Sparkling gems and new releases from the world of Free and Open Source Software


One of the best things about Linux is that it's easy to augment your distribution's base functionality with whatever tools and utilities you need for your own specific hardware. It's common to use the sensors package to monitor system temperatures and fan speeds, for example, or to install the thermal daemon, thermald, to control the fan speed across different temperature thresholds to save power or to maximize performance. While you can often monitor storage temperatures with these tools, neither will let you control how and when an external disk can be suspended to save both power and wear and tear on your hardware. But this is something you can do with hd-idle, a modern re-implementation of Christian Mueller's hd-idle with some additional features.

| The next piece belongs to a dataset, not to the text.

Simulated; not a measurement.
{"formula": "FeRhNbO6", "space_group": "P4_2nm", "property": "a calculation that gave no result", "of": {"calculation": "the electrons' response", "settings": {"functional": "hse06"}}, "method": {"name": "the electrons' response in HSE06, for the crystal as relaxed in r²SCAN+U (U = 2.5 eV on Fe)", "program": "dft"}, "notes": ["The remaining notes are on the crystal's structure and ground state.", "r²SCAN+U can choose the wrong magnetic order, or give one to a crystal that really has none."], "caution": "The crystal's structure or ground state is in some doubt; see the notes after the results.", "structure": {"cell": {"a": 4.637, "c": 9.157}, "sites": [["Fe", "2a", 0, 0, 0], ["Rh", "2a", 0, 0, 0.3327], ["Nb", "2a", 0, 0, 0.6627], ["O", "4c", 0.1971, 0.1971, 0.1688], ["O", "4c", 0.1974, 0.1974, 0.502], ["O", "4c", 0.201, 0.201, 0.8291]], "relaxed_in": "r²SCAN+U (U = 2.5 eV on Fe)", "starting_structure": "a calculated one from the Alexandria database"}, "ground_state": {"method": "r²SCAN+U", "program": "dft", "energy_above_hull_meV_per_atom": 88, "magnetic_order": "antiferromagnetic", "kind_of_order_is_decided_in_this_method": false}, "notes_on_the_results": {"notes": ["The electrons, or their response, did not reach self-consistency.", "The remaining notes are on the crystal's structure and ground state.", "The magnetic order is undecided, since the lowest states are too close to rank with confidence.", "The crystal has moments on Rh, which has no U, and in our tests on such compounds so narrow a gap in r²SCAN+U was typically a seventh of HSE06's.", "The ground state leaves out spin–orbit coupling, which is strong on Rh, and can change or remove the moments, and with them the order and any gap."]}, "run_times": {"this_calculation": ["HSE06 single point (36 atoms, 32 k-points, spin-polarised): 78 min on 16 vCPUs (Intel Xeon).", "HSE06 DFPT permittivity and Born charges with their ground state, stopped by an error, 2 runs (36 atoms, 32 k-points, spin-polarised): 36 to 38 min each on 32 vCPUs (Intel Xeon).", "Together these used 60 vCPU-hours."]}}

Hd-idle is a utility that navigates the syntax and protocols associated with spinning down a hard drive for you, without you having to understand or study the principles. Without hd-idle, it can even be difficult getting a drive to listen to your hdparm power management and standby incantations, but hd-idle seems to sidestep all of this and "just work," at least on the drives we tested it with. This is important because the data on your drives is obviously precious, and you don't want to make a mistake. With a simple configuration file to edit and a single command to run, your drive will spin down and sleep after whatever duration you've set, and this includes external USB drives. If you do encounter problems, there's an excellent debug mode that will output everything, including spin up and spin down times in an attempt to highlight an issue. But for most of us, hd-idle will just work, and after testing from the command line can safely be daemonized to a systemd service and left to run automatically in the background.

Project Website

Spinning down a drive too regularly can lead to damage, which is why hd-idle defaults to a safe 10 minutes.

Windows VST bridge


It's always surprising just how many excellent and innovative audio production tools you find on Linux. As we've said many times before, they may not have the professional sheen of the commercial mainstays on macOS and Windows, but they make up for that in flexibility and rapid progress. Yabridge is one of the best examples of this. The "ya" in its name refers to the oft-used phrase "Yet Another," and in this case, yabridge is "yet another way to use Windows VST plugins on Linux." This is quite self-deprecating, because, while there are indeed a few projects that try to do the same thing, yabridge is the best. For the uninitiated, VST plugins are discrete audio instruments and effect-processing applications. There are thousands, from samplers and synthesizers to spring reverbs and noise reducers, and there are an order of magnitude more VST plugins for Windows than there are for Linux, especially of the commercial variety.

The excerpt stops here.